To: ToySoldier who wrote (30922)4/4/2000 9:40:00 AM
From: Frederick Smart  Respond to of 42771
 
Toy....

>>I had hoped that it might have become a Tech Cult stock earlier in the year with the Gilder report and the end-of-year rise of the stock, but I have to admit that I was wrong. NOVL still has not (nor might it ever) become a CULT Tech Stock like CISCO, INTL, MSFT.>>

Perhaps a NASDAQ symbol change is in order.

I just checked CULT for availability. Not sure if someone's claimed it yet.

Then again, perhaps someone will use it as a basket for those tried and true heavy-metal tech-cult picks: CSCO, INTC, MSFT, ORCL, SUNW, etc.

At the rate the DOJ is going right now, within 2+ years this could become a technology Grateful Dead c-ur,b-asket.

So let's just leave Novell out of this idea.

Sorry for the attempted humor for the many investors who must feel like formerly-fat-french-fried-friends on this cold, dusty snowy morning here in Chicago.

Peace.

GO!!

PS: Waldy's Da Man!!



To: ToySoldier who wrote (30922)4/4/2000 6:33:00 PM
From: Scott C. Lemon  Read Replies (1) | Respond to of 42771
 
Hello Toy,

I have to agree ... whatever momentum existed, seems to have settled back to the "corporate sale" mentality.

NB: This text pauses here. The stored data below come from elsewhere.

Simulation summary

fcc Ir Σ3(112)[1-10] symmetrical tilt grain boundary with Cu solute, solute swapped for an Ir atom 3.7 Å from the plane of the boundary, one per 0.72 nm² of boundary area by r²SCAN (remark: this method missed its lab check) → solute binding energy relative to a substitutional site in bulk Ir, negative if bound -0.22 eV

MGGAC predicts that BBrClI (P2₁/m) (+1% biaxial strain in the (010) plane) has a theoretical direct band gap of 4.561 eV.
QSGW gives Al₂CaO₆Zr (R32) a theoretical direct band gap of 6.778 eV.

Within PBE, MgSn2Pb2Se3Te2 (space group Cm) (remark: doubtful: the cell and its end members may not have kept one structure) is found to have an energy relative to the composition-weighted average of MgPb$_4$Se$_3$Te$_2$ and MgSn$_4$Se$_3$Te$_2$ in their Cm forms of 2.429 meV per atom.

DFT-PBEsol gives As$_2$CsNa$_5$ in Immm, no. 71 a lowest q = 0 optical phonon frequency ν$_{opt}$ (minus sign if imaginary) of 29.82 cm-1. DFT-PBEsol gives As$_4$Ca in P2$_1$/c, no. 14 a lowest q = 0 optical phonon frequency ν$_{opt}$ (minus sign if imaginary) of 40.16 cm-1. MACE-MPA-0 (machine-learned potential) gives CrMo$_2$NPd in P4/mmm, no. 123 a lowest q = 0 optical phonon frequency ν$_{opt}$ (minus sign if imaginary) of 96.29 cm-1. PET-OMat-S (machine-learned potential) gives PRu$_6$Sn$_5$ in Immm, no. 71 a lowest q = 0 optical phonon frequency ν$_{opt}$ (minus sign if imaginary) of -107.8 cm-1. DFT-PBEsol gives scheelite-type KO$_4$Tc (+0.8% biaxial strain parallel to (001)) a lowest q = 0 optical phonon frequency ν$_{opt}$ (minus sign if imaginary) of 63.77 cm-1, an average ε$_∞$ of 2.800, a direction-averaged n(0) of 1.673 and a refractive index difference n$_e$ − n$_o$ of 0.046. MACE-MPA-0 (machine-learned potential) gives BaCdS2O8 in R-3 a lowest q = 0 optical phonon frequency ν$_{opt}$ (minus sign if imaginary) of 67.66 cm-1. AM05 predicts that CsHgLiTe$_2$ in I-4m2, no. 119 has a lowest q = 0 optical phonon frequency ν$_{opt}$ (minus sign if imaginary) of 41.45 cm-1. SevenNet-l3i5 (machine-learned potential) predicts that BaSrCa2Se8 in P422 has a lowest q = 0 optical phonon frequency ν$_{opt}$ (minus sign if imaginary) of 53.61 cm-1.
{"formula": "Ba4P2O", "sg": "Cmce, #64", "xc": "HISS+SOC", "calculated minimum direct energy gap [eV]": 1.833}
{"formula": "ordered PbS0.2Te0.8(11-20) surface", "sg": "R-3m, #166", "case": "slab thickness = 9.0 Å", "xc": "HSEsol", "calculated minimum direct energy gap [eV]": 1.573}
First-principles data

MoOCl4 adsorbed on a full inhibitor layer of ethanol (bound by EtOH + OH* → C2H5O* + H2O; 3.4 per nm²) on amorphous SiO2 surface with an OH density of 4.1 nm⁻² (10 Pa gas pressure, 1.45 nm² cell) was studied in transition-state theory on rev-vdW-DF2//r2SCAN+rVV10 (remark: not checked against measurements; one patch of a glass that a learned potential made; the slab has a lower form; with estimated vibrations), where its log₁₀ of the equilibrium fractional surface coverage of the undissociated molecule at 400 °C, reactions excluded equals -9.2.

Computed values

yttrium telluride (YTe2) (No. 129), neutral N interstitial defect (N(i)), 24-atom cell | vdW-DF-C09 (remark: doubtful) | density of states within about 0.4 eV of the Fermi level 0.413 states/eV per atom
LiBa2AgP2 (P-6m2), (11-20) surface, 4.4 Å film | HSE06 | electron affinity 1.70 eV
intermetallic V5Pt4Ni (No. 123), (101) facet, 5.3 Å film | r²SCAN | work function 4.58 eV
A15 V3Co, Ge atom occupying a Co lattice site (Ge(Co)), 1 in 8 | optB86b-vdW | density of states within about 0.4 eV of the Fermi level 1.098 states/eV per atom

Calculated properties

Al2PtIr [P4/mmm, no. 123] | r²SCAN | density: 13.2 g/cm³
WSc3O7 [C2221, no. 20] | r²SCAN+U | density: 5.69 g/cm³
ZnPdBaAs2 [I-4m2, no. 119] | r²SCAN | density: 6.85 g/cm³
NiGdSb2 [P4/nmm, no. 129] | r²SCAN | density: 8.45 g/cm³
Fe6CN [R-3] | r²SCAN | density: 7.34 g/cm³
sodium hydride [Pm-3m, no. 221] | r²SCAN (remark: elastically unstable) | density: 1.58 g/cm³ [lab value: NaH (Fm-3m): density = 1.36 g/cm³ (298 K)]
rhombohedral double perovskite TaBiBa2O6 | r²SCAN | density: 8.01 g/cm³
La4SiSb [C2/c, no. 15] | r²SCAN | density: 6.20 g/cm³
DFT results

gaseous RuCl3(OH)⁺, doublet, cation of: trichloro(hydroxo)ruthenium / ωB97X-D3(BJ) / minimum Ru–Cl distance between central atom and ligand 2.113 Å / center-to-ligand d_max(Ru–Cl) 2.141 Å / Ru-O internuclear distance 1.785 Å / min ∠Cl-Ru-Cl 103 ° / largest Cl–Ru–Cl bond angle 121 ° / smallest Cl–Ru–O bond angle 100 °
gaseous RuCl3(NH2), name: amidotrichlororuthenium / ωB97X-D3(BJ) / minimum Ru–Cl distance between central atom and ligand 2.186 Å / center-to-ligand d_max(Ru–Cl) 2.230 Å / Ru-N internuclear distance 1.792 Å / min ∠Cl-Ru-Cl 98 ° / largest Cl–Ru–Cl bond angle 125 ° / smallest Cl–Ru–N bond angle 92 °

Simulation summary

Task: estimate the r²SCAN result for AlCoMo3Nb3 [R3, #146].
Answer: lattice constant a 7.098 Å and lattice constant c 8.690 Å

Task: estimate the r²SCAN+rVV10 result for the (001) surface plane of Al12V [Im-3, #204] (t_film = 7.5 Å).
Answer: surface energy 1.28 J/m²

Task: estimate the PBEsol result for MnRh2Al3 (No. 123).
Answer: magnetic moment per atom 0.27 μ_B/atom

Q: What does r2SCAN give for BaSr2Tl3Sn3H3 (R3)?
A: The density is 6.774 g/cc, the average nearest-neighbor distance is 2.418 Å, the lattice parameter a is 8.221 Å, the c-axis lattice parameter is 16.14 Å and the mean first-shell distance ⟨R⟩ for the Tl site is 2.029 Å.

Task: estimate the evGW0@r²SCAN result for SrBiS2Cl (No. 12).
Answer: calculated band gap 3.24 eV

Q: What does r2SCAN give for WCu2Ni (No. 47)?
A: The density is 12.43 g/cc, the average nearest-neighbor distance is 2.504 Å, the lattice parameter a is 2.562 Å, the b-axis length is 3.687 Å, the c-axis lattice parameter is 5.230 Å and the ⟨dNN⟩ (Cu site, 12-fold coordination) is 2.595 Å.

L21 MnCo₂Sn, +3% uniaxial strain along [110]
functional: HSE06
calculated band-gap energy: 0.00 eV

tetragonal Mg₅S₂Te₃ [I4̄m2], +1.8% shear strain between [110] and [001]
functional: HSE12
calculated band-gap energy: 3.41 eV

tetragonal Ac₂SeSBr₂ [P4̄m2]
functional: PBEsol
calculated band-gap energy: 2.77 eV

monoclinic francium cesium potassium chloride Fr₂CsK₃Cl₆ [C2/m]
functional: r²SCAN
calculated band-gap energy: 5.24 eV

geikielite (magnesium titanium trioxide) [R3̄], -3.6% uniaxial strain along [1-100], other dimensions held
functional: DD-PBE0
calculated band-gap energy: 5.75 eV
lab value: unstrained MgTiO3 (geikielite, R-3): band gap 3.7 eV

MgAuGaSe3 [Cm]
functional: TM
calculated band-gap energy: 0.00 eV

tetragonal nickel rhodium silicide NiRhSi₄ [P4/mmm]
functional: HSE03
calculated band-gap energy: 0.00 eV

triclinic Sr₄SnSi₂GeO₁₂ [P1]
functional: HSE06
calculated band-gap energy: 4.54 eV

DFT results

Formula  Symmetry  System  Theory  Remark  Magnetic moment [μB per atom]
MgNi5  Cmmm  (100) surface, 10.7 Å film  PBEsol  -  0.38
TaNbCrFe intermetallic  P4mm  (110) surface, 4.3 Å film  HSE06  -  0.80
Co₈Au intermetallic  I4/mmm  (001) surface, 3.5 Å film  r²SCAN  -  1.73
RbNiBr3  P63/mmc  (10-10) surface, 12.5 Å film  HSE06  not the ground state  0.40
ZrTiAg intermetallic  -  slab model of the (100) surface, about 9 Å thick, with Hg for the outermost Ag  HSE06  -  0.11
silver lead manganese chloride (Ag₂PbMnCl₆)  R3̄  -  PBEsol+SOC  -  0.50
titanium rhodium nickel antimonide (Ti₂RhNiSb₂)  R3m  (112̄0) surface, 4.2 Å film  PBEsol+SOC  -  0.17
MnIrCoAl intermetallic  F4̄3m  (110) surface, 4.1 Å film  PBEsol  doubtful  0.94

You made one comment that really caught my eye, and I believe is on target:

> I had hoped that it might have become a Tech Cult stock
> earlier in the year with the Gilder report and the
> end-of-year rise of the stock, but I have to admit that I
> was wrong.

I'm not sure that you were "wrong" as much as that the people who "pitched" Gilder failed to understand what to pitch him on!

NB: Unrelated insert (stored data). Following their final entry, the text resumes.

- Zr3ScCo8Al4 (Pm-3m): DFT-HSE06 (remark: doubtful: the reference from which the result counts may be unsound) energy of mixing from ZrCo2Al and ScCo2Al in the Pm-3m structure -46.50 meV/atom
- Al₂Co₄ScZr (#123): DFT-HSE06 (remark: doubtful: the reference from which the result counts may be unsound) energy of mixing from ZrCo2Al and ScCo2Al in the Pm-3m structure -70.34 meV/atom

Calculated properties

When α-V2O5 in Pmmn (+0.5% biaxial strain in the (100) plane) is calculated with PBE0, the calculated band gap is 4.1 eV. Experimentally, unstrained V2O5 (Pmmn) has a band gap of 2.1 eV. When ordered In₀.₅Ga₀.₅As₀.₅Sb₀.₅ in #25 (on the lattice of InGaPSb) is calculated with r2SCAN (remark: doubtful: the gap is so narrow that the bands may be crossed or inverted), the calculated band gap is 0.0 eV. When NbRu₂Mo in #99 is calculated with PET-OMat-S (machine-learned potential), the volume is 16 Å³ per atom. When LiI in P63mc (-0.75% biaxial strain in the (0001) plane) is calculated with PBEsol, the hole mass (harmonic mean over directions) is 0.884 m_e, the energy relative to the unstrained cell is 0.260 meV/atom and the mean in-plane stress, positive in tension is -0.175 GPa. We ran LDA on Ca2Bi2Se5 in P-3m1 (on the lattice of Pb2Bi2Se5) and found that its hole mass (harmonic mean over directions) is 0.386 m_e. When PtLi3Sn4 in P2/m is calculated with PBEsol, the calculated band gap is 0.0 eV. When TlGaSeTe in #156 is calculated with PBE+D3(BJ), the volume is 30 Å³ per atom. We ran rVV10 on α-PbO in P4/nmm (-1.5% biaxial strain in the (001) plane) (remark: without LO-TO splitting) and found that its highest zone-center phonon frequency is 409 cm⁻¹.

When Ru2GaB (space group Cmcm) is calculated with r²SCAN, the B 2p orbital occupancy per atom is 2.3 and the centroid of the occupied B 2p PDOS (E_F = 0) is -4.46 eV.
We ran r²SCAN on Pt3Ru2V3 (space group Immm) and found that its V 3d orbital occupancy per atom is 3.8, its centroid of the occupied V 3d PDOS (E_F = 0) is -2.03 eV, its Ru 4d orbital occupancy per atom is 7.3, its centroid of the occupied Ru 4d PDOS (E_F = 0) is -2.84 eV, its Pt 5d orbital occupancy per atom is 8.9 and its centroid of the occupied Pt 5d PDOS (E_F = 0) is -4.16 eV.
When HgCdS2 (space group Pmn21) is calculated with r2SCAN+rVV10, the Hg 5d orbital occupancy per atom is 10, the occupied Hg 5d band center relative to the valence band maximum is -6.29 eV, the Cd 4d orbital occupancy per atom is 10, the occupied Cd 4d band center relative to the valence band maximum is -7.89 eV, the S 3p orbital occupancy per atom is 5.1 and the occupied S 3p band center relative to the valence band maximum is -2.41 eV.
When C7H17NO2Si (space group P21) is calculated with r2SCAN+rVV10, the C 2p orbital occupancy per atom is 3.2, the occupied C 2p band center relative to the valence band maximum is -3.78 eV, the O 2p orbital occupancy per atom is 4.7 and the occupied O 2p band center relative to the valence band maximum is -2.48 eV.
When AgAuBaSiTe4 (space group C2) is calculated with r2SCAN+rVV10, the Ag 4d orbital occupancy per atom is 9.9, the occupied Ag 4d band center relative to the valence band maximum is -4.46 eV, the Ba 5p orbital occupancy per atom is 6.0, the occupied Ba 5p band center relative to the valence band maximum is -14.20 eV, the Au 5d orbital occupancy per atom is 9.7 and the occupied Au 5d band center relative to the valence band maximum is -4.17 eV.
We ran r2SCAN+rVV10 on CrITe2 (space group C2/m) and found that its I 5p orbital occupancy per atom is 5.3 and its occupied I 5p band center relative to the valence band maximum is -3.13 eV.
When InPdTi4 (space group P4/mmm) is calculated with r²SCAN, the In 5p orbital occupancy per atom is 2.5 and the centroid of the occupied In 5p PDOS (E_F = 0) is -3.08 eV.
When Al2Fe2HfRh2Ti (space group P-4m2) is calculated with r²SCAN, the Rh 4d orbital occupancy per atom is 8.3, the occupied Rh 4d band center relative to the valence band maximum is -3.55 eV, the Al 3p orbital occupancy per atom is 2.4 and the occupied Al 3p band center relative to the valence band maximum is -3.45 eV.
When NO6Ta3 (space group Cm) is calculated with r²SCAN, the Ta 5d orbital occupancy per atom is 2.3, the occupied Ta 5d band center relative to the valence band maximum is -4.12 eV, the O 2p orbital occupancy per atom is 4.9, the occupied O 2p band center relative to the valence band maximum is -3.12 eV, the N 2p orbital occupancy per atom is 4.2 and the occupied N 2p band center relative to the valence band maximum is -1.94 eV.
We ran r²SCAN on BaGe3Pd2 (space group Cmcm) and found that its Ge 4p orbital occupancy per atom is 2.9 and its centroid of the occupied Ge 4p PDOS (E_F = 0) is -2.83 eV.
We ran r²SCAN on HfNb6Ti (space group Cmmm) and found that its Hf 5d orbital occupancy per atom is 3.0, its centroid of the occupied Hf 5d PDOS (E_F = 0) is -1.63 eV, its Ti 3d orbital occupancy per atom is 2.8, its centroid of the occupied Ti 3d PDOS (E_F = 0) is -1.22 eV, its Nb 4d orbital occupancy per atom is 4.3 and its centroid of the occupied Nb 4d PDOS (E_F = 0) is -1.60 eV.
When LaAsO (space group P21/m) is calculated with r²SCAN, the As 4p orbital occupancy per atom is 3.4, the centroid of the occupied As 4p PDOS (E_F = 0) is -2.81 eV, the O 2p orbital occupancy per atom is 4.7 and the centroid of the occupied O 2p PDOS (E_F = 0) is -3.93 eV.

I'm a subscriber of Gilder's Newsletter, and have attended his Telecosm conference that last couple of years. I've read his work, and am impressed at his logical analysis of current trends. I have followed his forecasts of semiconductor industry trends, and bandwidth ...

This is why I was *floored* to think that Novell spent the time and effort to talk with George and pitched him solely on the *Directory* ... and did not seem to even touch on the core proxy/cache/appliance business which is so closely related to Gilders work!

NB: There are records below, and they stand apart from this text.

First-principles data

ordered NbS₀.₅Te₀.₅Se, two-dimensional (2D) nanosheet; r²SCAN+rVV10; WF 5.49 eV
ZnTe, slab model of the (10-10) surface, thickness: approx. 11 Å; PBE+D3; theoretical band gap 1.57 eV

Simulation summary

Within PBEsol, the Li-Pd-Zn-Sn compound Li2Pd4ZnSn (R-3m, rhombohedral) is found to have a density of states within about 0.4 eV of the Fermi level of 0.367 states/eV per atom.
Within PBE, a Cu_{Ru} center (site 3 of 3) in Ru-Pt compound Ru5Pt (P-6m2, hexagonal) (doped at 1 in 20, biaxially strained by +1.5% in the (0001) plane) is found to have a density of states within about 0.4 eV of the Fermi level of 1.093 states/eV per atom.
the tantalum niobium carbide TaNbC2 (P4/mmm, tetragonal) was studied in TPSS, where its density of states within about 0.4 eV of the Fermi level equals 0.333 states/eV per atom.
Within LAK, PdRuIrNiSi8 (P2/m, monoclinic) is found to have a density of states within about 0.4 eV of the Fermi level of 0.255 states/eV per atom.
Within PBEsol, a neutral Cr_{Si} center in A15 Cr3Si (32-atom supercell) is found to have a density of states within about 0.4 eV of the Fermi level of 0.773 states/eV per atom.
Within PBE, the scandium lead carbide Sc3PbC (P4/mmm, tetragonal) ((001) biaxial strain ε_∥ = -1.5%, ordered-cell indexing) is found to have a density of states within about 0.4 eV of the Fermi level of 0.466 states/eV per atom.
Rb2SbCl6 (Fm-3m, cubic) was studied in SCAN, where its density of states within about 0.4 eV of the Fermi level equals 0.256 states/eV per atom.
HfZr2CN2 (Fmm2, orthorhombic) was studied in PBE (remark: doubtful: the k-mesh, or the interpolation on it, may be too coarse), where its density of states within about 0.4 eV of the Fermi level equals 0.245 states/eV per atom.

Crystal; Space group; Case; Theory; Remark; Result; experiment
Au3C6N6NaPd; P312; at 4 GPa; PBEsol+DMFT; -; "largest long-lived d-shell local moment in the paramagnetic state 1.297 Bohr magnetons; largest instantaneous d-shell moment m_inst 1.508 Bohr magnetons"; -
FeB; Cmcm; +1.5% uniaxial strain along [010]; TPSS; doubtful; "E(ε) − E(0) 1.907 meV atom⁻¹; σ (uniaxial, tension positive) 5.418 GPa"; -
Sr-Mg-Ga compound SrMgGa4; P6/mmm; -; GGA-PBEsol; -; density of states N(E) averaged over approximately EF ± 0.2 eV 0.448 states/eV per atom; -
Zr5B4 (zirconium boride); R-3m; -; LDA; -; density of states N(E) averaged over approximately EF ± 0.2 eV 0.714 states/eV per atom; -
Sb2Te3 (antimony tritelluride); P-3m1; +1% uniaxial strain along [1-100]; CHGNet 0.3.0+D3(BJ) (machine-learned potential); -; volume 32 Å³/atom; unstrained Sb2Te3 (R-3m): volume = 31.97 Å³/atom (302 K, diffraction)
Au2In2Sb (gold indium antimonide); P3m1; at 1 GPa; r²SCAN; -; volume change -1.502 %; -
Sc8C2N2Se3S; C2/m; -; r²SCAN; -; volume 16 Å³/atom; -
BeGeNa2Sb2; P3m1; -; LDA; -; Debye temperature derived from elastic moduli 237.1 K; -
BiBr2Pb4Sb; P2/m; -; PET-OMat-S (machine-learned potential); -; bulk elastic modulus 31 GPa; -
HgMg2S3; P3m1; -; r²SCAN; -; E_f -1.2 eV/atom; -
ordered Mg0.25Zn0.5Hg0.25S0.25Te0.75; Pm; -; GGA-PBEsol; -; volume 28 Å³/atom; -
C4H10Se; P2_1; at 4 GPa; r2SCAN+D3(BJ); without LO-TO splitting; maximum zone-center phonon frequency (no LO-TO splitting) 3188 1/cm; -
Ni-Au-Zn compound NiAuZn10; Imm2; -; r²SCAN; -; volume 14 Å³/atom; -
Ga2NSb; P3m1; +4.5% shear strain between [1-100] and [0001]; LDA; doubtful; E(ε) − E(0) 2.224 meV atom⁻¹; -
Sr-Au-Pb compound SrAu3Pb; P4/nmm; -; HSE; -; density of states N(E) averaged over approximately EF ± 0.2 eV 0.365 states/eV per atom; -
Cu-Au-Sn compound Cu2Au3Sn; Cmmm; -; GGA-PBEsol; -; bulk elastic modulus 141 GPa; -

At last summers Telecosm, I continued to ask questions at the ends of sessions about the importance of caching ... pushing forward my predictions of "object routing" ... and I received extremely positive feedback from the network architects of both AOL and @Home. They both indicated that their networks would not scale, and might not possibly even run with out the power provided by proxy/cache farms of machines. I tried to ask the questions to help educate the audience about the problem and solution so that on the last day, when Novell presented, I could ask Novell's position on the importance of caching ... but the Novell pitch was on directory. ;-(

I was further depressed when I saw George devote a good portion of his newsletter last month (or the previous) talking about the changes in the infrastructure ... he talked about all the major proxy/cache vendors - Mirror Image, Akamai, Inktomi, Network Appliance, and on and on ... the entire spin on proxy/cache and concepts surrounding this. Not *one* word about Novell even being in this space! In fact, when I attempted to post information on his thread about Novell's strong position in this area, I was flamed with comments about Novell "is a directory company!"

It's too bad ... Novell could have used this "springboard" ...

> NOVL still has not (nor might it ever) become a CULT Tech
> Stock like CISCO, INTL, MSFT.

It's amazing to me that this might just be true ... I'd have to say that many people and employees have tried. The engineers inside of Novell have certainly been trying for a long time!